Have you ever posted a link to facebook and wondered where the image comes from in the post preview? Ever wondered if this image is even correct or relevant to what you are posting?
Recently, a client of ours pointed out that when users post links to Facebook in order to share upcoming live shows, the set of rendered images in the post previews were displaying unrelated content. Specifically, images from the site header (like the site logo) were being defaulted to in the post preview much to the client’s chagrin. Her preference was to have an accurate picture of the artist displayed in the Facebook post instead of a set of unrelated images parsed from other sections of the site.
This is where the Metatag module in Drupal contrib can give you better control over what images get displayed in social media posts. It works by adding meta tags to the page like <meta property="‘og:image’" content="//mydomain/path/to/desired_image.png’"/>
for example. To get started, first install the Metatag module and enable the base module. Then, head over to Admin->Config->Search and metadata->Metatag and you will see a set of global properties to change. Alternatively, by clicking the “Add default meta tags” button you can restrict the placement of these tags to the content types of your choice instead of placing tags on all content types globally. Next click “Override” (or edit) off to the right and expand the “Open Graph” section at the bottom of this page. In the “Image” input box you can enter a token to an image field of your choice from your content type and the Metatag module will output a tag on content pages with the image url as seen above. Facebook will scrape this and render the correct image.

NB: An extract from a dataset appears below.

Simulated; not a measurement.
{"formula": "Fr2RbSbBr6", "space_group": "Fm-3m", "property": "refractive index and optical absorption", "method": {"name": "r²SCAN+rVV10 by independent particles, moved to HSE06's gap, without excitons, local fields, phonons or spin–orbit coupling", "program": "dft", "known_error": "In our tests on 54 crystals with direct gaps over 1.2 eV, it missed the refractive index measured below the gap by 3% on average, while Abbe numbers were about a quarter too high, and absorption near the edge was often only half the measured."}, "notes": ["The onsets share the error of HSE06's gap. In our tests on 31 oxides and halides of Zn, Cd, Ga, In, Ge, Sn or Sb, HSE06's gap was nearly always narrower than the measured one, by 0.55 eV on average.", "The remaining notes are on the crystal's structure and ground state.", "Nearly all the compounds of Fr from which the hull is built are copies of like elements' compounds, so a missing competing phase is likelier than usual.", "The gap of a halide in r²SCAN+rVV10 is typically 25 to 35% too narrow, by our tests.", "With spin–orbit coupling a gap in r²SCAN+rVV10 is usually too narrow, so it needn't be nearer the real one than the gap without."], "caution": "Some of these results are doubtful; see the notes after them.", "values": {"refractive_index_at_long_wavelengths": 1.89, "electronic_permittivity": 3.56, "refractive_index_at_589_nm": 1.97, "abbe_number": 14, "onset_of_direct_absorption_at_1_per_μm_eV": 3.57, "onset_above_band_gap_eV": 0.0, "onset_of_direct_absorption_at_10_per_μm_eV": 3.77, "direct_absorption_at_589_nm_per_μm": 0, "efficiency_of_an_ideal_solar_cell_0.5_μm_thick_by_direct_absorption_percent": 1.0}, "structure": {"cell": {"a": 11.899}, "sites": [["Fr", "8c", 0.25, 0.25, 0.25], ["Rb", "4a", 0, 0, 0], ["Sb", "4b", 0.5, 0.5, 0.5], ["Br", "24e", 0.2663, 0, 0]], "relaxed_in": "r²SCAN+rVV10", "starting_structure": "a guess, made by putting other elements into another crystal's structure, with its cell estimated from like compounds, by learned potentials and a fit to DFT's volumes"}, "ground_state": {"method": "r²SCAN+rVV10", "program": "dft", "energy_above_hull_meV_per_atom": 55, "magnetic_order": "none"}, "notes_on_the_results": {"notes": ["Every transition is moved up by 0.45 eV, which makes the least direct gap 3.57 eV, as in HSE06. That is also its band gap.", "The transition across r²SCAN+rVV10's least direct gap, at L, is allowed: its Kane energy 2|p|²/m is 1.92 eV, as a mean over polarisations.", "Up to 11 eV, the mean ε₂, smoothed by 0.1 eV, has peaks of 5.0 at 4.3 eV, 7.5 at 6.1 eV, 4.5 at 8.2 eV and 2.6 at 10.2 eV.", "Spin–orbit coupling, which is left out, narrows the least direct gap by 0.14 eV, and may move the onsets by as much."]}, "run_times": {"this_property": ["HSE06 single point with band energies (10 atoms, 16 k-points, bands at 2 k-points): 13 s on 16 vCPUs (Intel Xeon).", "r²SCAN+rVV10 single point with independent-particle optics, 2 runs (10 atoms, 4×4×4 k-mesh): 47 s (1 k-point for the optics, 28 empty bands) and 5.1 min (70 empty bands, k·p interpolation between the k-points) on 4 vCPUs (Intel Xeon).", "Together these used 27 vCPU-minutes."]}}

Panels and the Metatag: Panels Sub-module This can also be done if you have panel pages on your site but you have to enable the Metatag:Panels sub-module first. Instead of going to configuration to add the image field token as described above I found that by going into Admin->Structure->Panels and editing the panel page from there was the preferred approach. With the sub-module enabled a “Meta tags” menu item became exposed in the vertical tabs. When clicked it brings you to an identical set of input fields ready to accept site tokens. Make sure your token browser is enabled to search available tokens, and once a token is saved you should inspect your page from the browser to ensure that the new meta tag is being output to the head section. With the newly generated image meta tags on your site anyone posting links to your site will be sharing relevant images that you've designated for the world to see and that's pretty cool.
There is also a Metatag:Facebook sub-module which can be leveraged to do similar tasks but because our pages were panel pages we just needed the panel sub-module enabled.
If your metatag is being generated but facebook isn’t picking it up try the dev tools link below: https://developers.facebook.com/tools/debug
This is a great tool that can tell you the last time the link was scraped among other things. This will help determine if Facebook has cached the link instead of rendering a new post with the newly created open graph image metatag. There are a lot of Metatag sub-modules that come with the main module which can be a bit daunting, but once you find the right one and the right token you can do a lot to better control the use of metatags being generated on your site.